If you think any car company builds 100% of its own cars, you're delusional. Isuzu's business model shifted to manufacture of trucks and deisel engines a few years back, from what I know. I think they sell a lot of trucks, but selling commercial trucks overseas isn't part of GM's core business, and when looking for places to cut, I suppose that was a natural area to do so. But GM also teamed up with another little Japanese car company you may have heard of, by the name of Toyota. And they built cars in California. I know, I owned one. An 1989 Chevy Nova. It was one of the best small cars I ever owned. I was a tank, for a small car. When I needed parts, I could use Toyota Corolla parts or Chevy parts for a lot less. The car cost $3000 less than a Corolla, but it WAS a Corolla. It was made in America. Still, Americans wouldn't buy it because it had the Chevy bow tie.
As for the Aero, yes, I am well aware that it is a Suzuki. Made by Fiji Motors of Japan, which also makes *gasp* everyone's beloved Subaru. Yes, Chevy sells "Subarus," which are really "Suzukis," under a "Chevy" name plate.
But Americans love Subaru's. I bet they won't buy the Aero, though, made by the same company. Why? Because of the Chevy bow tie again.
The underlying point of my rant is that Americans are at once fickle and uneducated, and many do seem to look back to the Vega and Monza and their melting engines -- which as I recall were relatively first-of-their kind all-aluminum engines which obviously had not been perfected -- when the rant about poor quality American cars. But aluminum engines are no big deal today, are they? Still, look at what you used to illustrate the horrible quality of American cars...a thirty year old low-end loss leader.
You didn't address my point about the Toyota line-up compared to Chevy's. Just as many big SUV's, just as few small cars. (The Prius doesn't really count yet, because of its niche status).
Okay, the Solstice; I had a hard time finding real reviews of production models.

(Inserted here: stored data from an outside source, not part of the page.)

CdSe/Hg0.4375Cd0.125Mg0.4375Se on InP(001) | ML-HSE06 + spin-orbit coupling (remark: this method failed a lab check) | conduction band discontinuity ΔEc (positive if higher in Hg0.4375Cd0.125Mg0.4375Se): -0.1 eV
Zn0.5625Cd0.4375S0.75Te0.25–In0.5Al0.375Ga0.125P heterointerface on a (001) GaAs substrate | ML-HSE06 + spin-orbit coupling (remark: this method failed a lab check) | conduction band discontinuity ΔEc (positive if higher in In0.5Al0.375Ga0.125P): 0.5 eV
Ga0.5In0.5As–In0.5625Al0.3125Ga0.125As heterointerface on a (001) GaAs substrate | ML-HSE06 + spin-orbit coupling (remark: this method failed a lab check) | conduction band discontinuity ΔEc (positive if higher in In0.5625Al0.3125Ga0.125As): 0.2 eV
Ga0.4375In0.5625As–AlSb0.75As0.25 heterointerface on a (110) MgS0.6875Se0.3125 substrate | ML-HSE06 + spin-orbit coupling (remark: this method failed a lab check) | conduction band discontinuity ΔEc (positive if higher in AlAs0.25Sb0.75): 0.4 eV
In0.375Al0.625As0.1875P0.8125–Al0.5625In0.4375As heterointerface on a (001) GaAs substrate | ML-HSE06 + spin-orbit coupling (remark: this method failed a lab check) | conduction band discontinuity ΔEc (positive if higher in In0.4375Al0.5625As): 0.1 eV
Hg0.0625Mg0.9375S0.625Te0.375/In0.5625Al0.4375As on In0.625Al0.375As(001) | ML-HSE06 + spin-orbit coupling (remark: this method failed a lab check) | conduction band discontinuity ΔEc (positive if higher in In0.5625Al0.4375As): -0.5 eV
InP0.625As0.375–InAs heterointerface on a (001) Al0.125Ga0.875Sb substrate | ML-HSE06 + spin-orbit coupling (remark: this method failed a lab check) | conduction band discontinuity ΔEc (positive if higher in InAs): -0.3 eV
Cd0.5625Zn0.4375Se–MgTe0.25Se0.75 heterointerface on a (001) InP substrate | ML-HSE06 + spin-orbit coupling (remark: this method failed a lab check) | conduction band discontinuity ΔEc (positive if higher in MgSe0.75Te0.25): 1.0 eV
Al0.625Ga0.375As0.0625Sb0.9375–Mg0.625Zn0.375Se heterointerface on a (110) MgS0.3125Te0.6875 substrate | ML-HSE06 + spin-orbit coupling (remark: this method failed a lab check) | conduction band discontinuity ΔEc (positive if higher in Zn0.375Mg0.625Se): -0.6 eV
Si/Al0.625Ga0.375As on Si0.5Ge0.5(001) | ML-HSE06 + spin-orbit coupling (remark: this method failed a lab check) | conduction band discontinuity ΔEc (positive if higher in Al0.625Ga0.375As): 0.7 eV
ZnTe–MgSe heterointerface on a (001) GaAs substrate | ML-HSE06 + spin-orbit coupling (remark: this method failed a lab check) | conduction band discontinuity ΔEc (positive if higher in MgSe): -0.3 eV
In0.1875Ga0.8125As0.0625Sb0.9375–GaSb heterointerface on a (001) InAs0.625P0.375 substrate | ML-HSE06 + spin-orbit coupling (remark: this method failed a lab check) | conduction band discontinuity ΔEc (positive if higher in GaSb): 0.2 eV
Neural-network predictions for possibly hypothetical materials

ML-r²SCAN with HSE06 band edges run on Hg₂CdBeS₄ (space group P1), V_S, under the most favorable growth conditions for the defect (remark: further charges may be stable) finished: defect formation enthalpy with the Fermi energy at midgap = 1.03 eV
ML-r²SCAN with HSE06 band edges run on Ca2ZnO3 (space group Cmc21), N on O's site, in the growth that favours it most (remark: further charges may be stable) finished: defect formation enthalpy with the Fermi energy at midgap = 2.73 eV
an ML model of the study of adsorption in HSE06 (starting from r²SCAN's structures) run on (0 4 1) YSi₁₈Sn₃MoPd₄ surface (space group Pbam) finished: Ead of O using HSE06 = -1.27 eV
ML-DFT-r2SCAN run on WYbSi (space group P6₃/mmc) finished: modulus of rigidity (G) = 61 GPa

The (112̄0) face of CuLa₃SeS₇ (P6₃) (from the bulk band edges) was studied in ML-r²SCAN, where its ionization energy equals 4.17 eV.
An O interstitial in neodymia (Ia3̄) was studied in ML-r2SCAN with HSE06 band edges (remark: further charges may be stable; 4f levels left out), where its transition level above valence band (+1/0) equals 0.64 eV.
Within ML-r²SCAN, a crystalline NbWC₂/a-Al₂O₃ gate stack, interfacial oxygen 4.5 nm⁻² (remark: a learned potential made the glass) is found to have a unrelaxed work of separation of 2.05 J/m².
β-Al1.5Ga0.5O3/β-Al0.75In0.25GaO3 on β-Al0.5Ga1.5O3(010) was studied in an ML model of a dielectric-dependent hybrid+SOC (remark: this method failed a lab check), where its electron barrier from the first layer into the second equals -1.03 eV.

Approximate values from a learned model for known or invented materials (not first-principles results).

orthorhombic Ba2Sr2NiSi5O15 [No. 38] | ML-HSE06 | E_form: -2.98 eV atom⁻¹
AlGaN2(000-1) with a ZrCu5 overlayer | ML-r2SCAN | interfacial energy: 0.67 J/m^2
bilayer chlorine | ML-r2SCAN+rVV10 (remark: this method failed a lab check) | W_sep: 0.248 J/m^2
monoclinic MgTiSiO5(100) surface [No. 9], from the bulk band edges | ML-r2SCAN | ionization energy: 7.79 eV
triclinic Y31Te2P7Se21 [No. 1] | ML-r2SCAN | bare plasma frequency ωpl: 2.68 eV
Sr14LaSi7IrSe31 [P1], (100) surface | ML-r2SCAN+rVV10 | ionization energy: 4.65 eV
cubic SrSc2S4(210) surface [No. 227], from the bulk band edges | ML-HSE06 | ionization energy: 5.96 eV
cubic TaFe(221) surface [No. 221] | ML-r2SCAN | γ_surf: 2.86 J/m^2
rhombohedral Ga2CrVO6(21-31) surface [No. 146] | an ML model of the study of adsorption in HSE06+D4 (starting from r2SCAN's structures) | HSE06-D4 adsorption energy of H2O: -1.20 eV
a-SnSiSe (atomic ratio Sn:Si:Se = 15:7:78) | ML-r2SCAN with HSE06's shift (remark: a learned potential made the glass; this method failed a lab check) | predicted optical gap E_opt from Tauc extrapolation: 1.26 eV
orthorhombic Ce3Al6Si6Rh7 [No. 67] | ML-r2SCAN | bare plasma frequency ωpl: 1.82 eV
rhombohedral Rb2Sr(CO3)2(11-20) surface [No. 166] | ML-r2SCAN | γ_surf: 0.42 J/m^2
CuBiCoB metallic glass (atomic ratio Cu:Bi:Co:B = 55:14:9:22) | ML-r2SCAN (remark: a learned potential made the glass) | mass density ρm: 8.88 g/cm^3
tetragonal Th2Ag2Sn(221) surface [No. 127] | ML-RPBE | ΔE_ads(CO) at the RPBE level: -1.94 eV
amorphous Y89Zr11 oxynitride with 5% N | ML-r2SCAN (remark: a learned potential made the glass) | zero-frequency dielectric constant: 19.6
Zn3S2Se [Cc], S on Zn's site, in the growth that favours it most | ML-r2SCAN+rVV10 with HSE06 band edges (remark: further charges may be stable) | formation energy with the Fermi level at midgap: 2.70 eV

Predictions of a model fitted to DFT for known or invented materials

We ran ML-r2SCAN meta-GGA on the Zr₂Ga/diamond(110) contact and found that its interface energy is 3.02 J/m². When ZrCo2 on GaN(10-10) is calculated with ML-r2SCAN meta-GGA, the interface energy is 0.85 J/m². We ran ML-r2SCAN meta-GGA on WN on Si(110) and found that its interface energy is -1.67 J/m². We ran ML-r2SCAN meta-GGA on the Na/GaN(000-1) contact and found that its interface energy is 1.44 J/m². We ran ML-r2SCAN meta-GGA on the Y₃Ge₅/BP(110) contact and found that its interface energy is 0.85 J/m². When CoSn2 on diamond(111) is calculated with ML-r2SCAN meta-GGA, the interface energy is 3.42 J/m². When the Ti₃SiC₂/InP(110) contact is calculated with ML-r2SCAN meta-GGA, the interface energy is -0.86 J/m². When the Rh₂Si/AlGaAs₂(001) contact is calculated with ML-r2SCAN meta-GGA, the interface energy is 1.01 J/m². We ran ML-r2SCAN meta-GGA on the NiSi₂/Ge(111) contact and found that its interface energy is 0.67 J/m². When ScRh3 on AlGaN2(10-10) is calculated with ML-r2SCAN meta-GGA, the interface energy is 0.91 J/m². We ran ML-r2SCAN meta-GGA on the VCoSi/AlGaSb₂(001) contact and found that its interface energy is 1.65 J/m². We ran ML-r2SCAN meta-GGA on the NbPt₂/SiGe(110) contact and found that its interface energy is 0.18 J/m². When the NiAs/CdZnTe₂(110) contact is calculated with ML-r2SCAN meta-GGA, the interface energy is 0.88 J/m². When the RuAl/AlGaSb₂(001) contact is calculated with ML-r2SCAN meta-GGA, the interface energy is 0.78 J/m². We ran ML-r2SCAN meta-GGA on the TiH₂/InAlP₂(001) contact and found that its interface energy is 0.57 J/m². We ran ML-r2SCAN meta-GGA on the TiSb/Si(001) contact, with Sn segregated at the interface and found that its interface energy is 0.85 J/m².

This Forbes review is about the worst I found, although I don't doubt there are others. One thing struck me, though...while you say GM had "ten years" to copy the Miata, in actuality, just about every article I found commented on the amazingly short turn-around time from the concept car to production. And, you're comparing a first-release, version 1 model with a car that has has years of real-world testing and refinement. But I've driven a brand-new, first year Miata. My brother was one of the early adopter, had to have one, paid $5000 over sticker just to get one of the first. While it was a BLAST to drive, it was a total rattle-trap. After a year, the fit and finish stuff was falling off the car. Why don't you compare the first-year Miata with the first-year Solstice, then?
So, am I blaming American consumers instead of the car companies? In a way, absolutely. Again, GM made the cars people were buying. No one was clamoring for tiny cars. Even Toyota wasn't blowing the doors off their dealerships with the ECHO, were they? No one wanted them. There was always a market for entry-level small cars like the Civic and the Corolla, but those weren't the money makers for Honda or Toyota...the SUV's were, just as they were for GM. But we never honestly compare Toyota's car line up with GM, because we're conditioned to hate all things American. GM's financial problems are not because of the cars it's selling...it is because of its management and benefit structure as a corporation. And all their "cry me a river" bullshit is just that, bullshit, as a way to force labor to give up benefits and kiss their pensions good-bye while the top management makes a killing.
That's the gist of my post. SUV's are a smoke-screen, pardon the air-pollution reference. Do we need to get away from them? Absolutely! But I'd like to see just as many threads bashing Honda, Nissan and Toyota for selling gargantuan SUVs, which I see just as many of on the road than GM models. But no one ever does. Why is that? That's all I want to know. Toyota is a much younger company than GM. GM has years and years of in-bred corporate structure and government intertwinement through defense contracts, etc, and it won't be easy to fix it.
Despite the sound of this rant, I'm not trying to "defend" GM. I'm just trying to make the debate a little more honest and informed.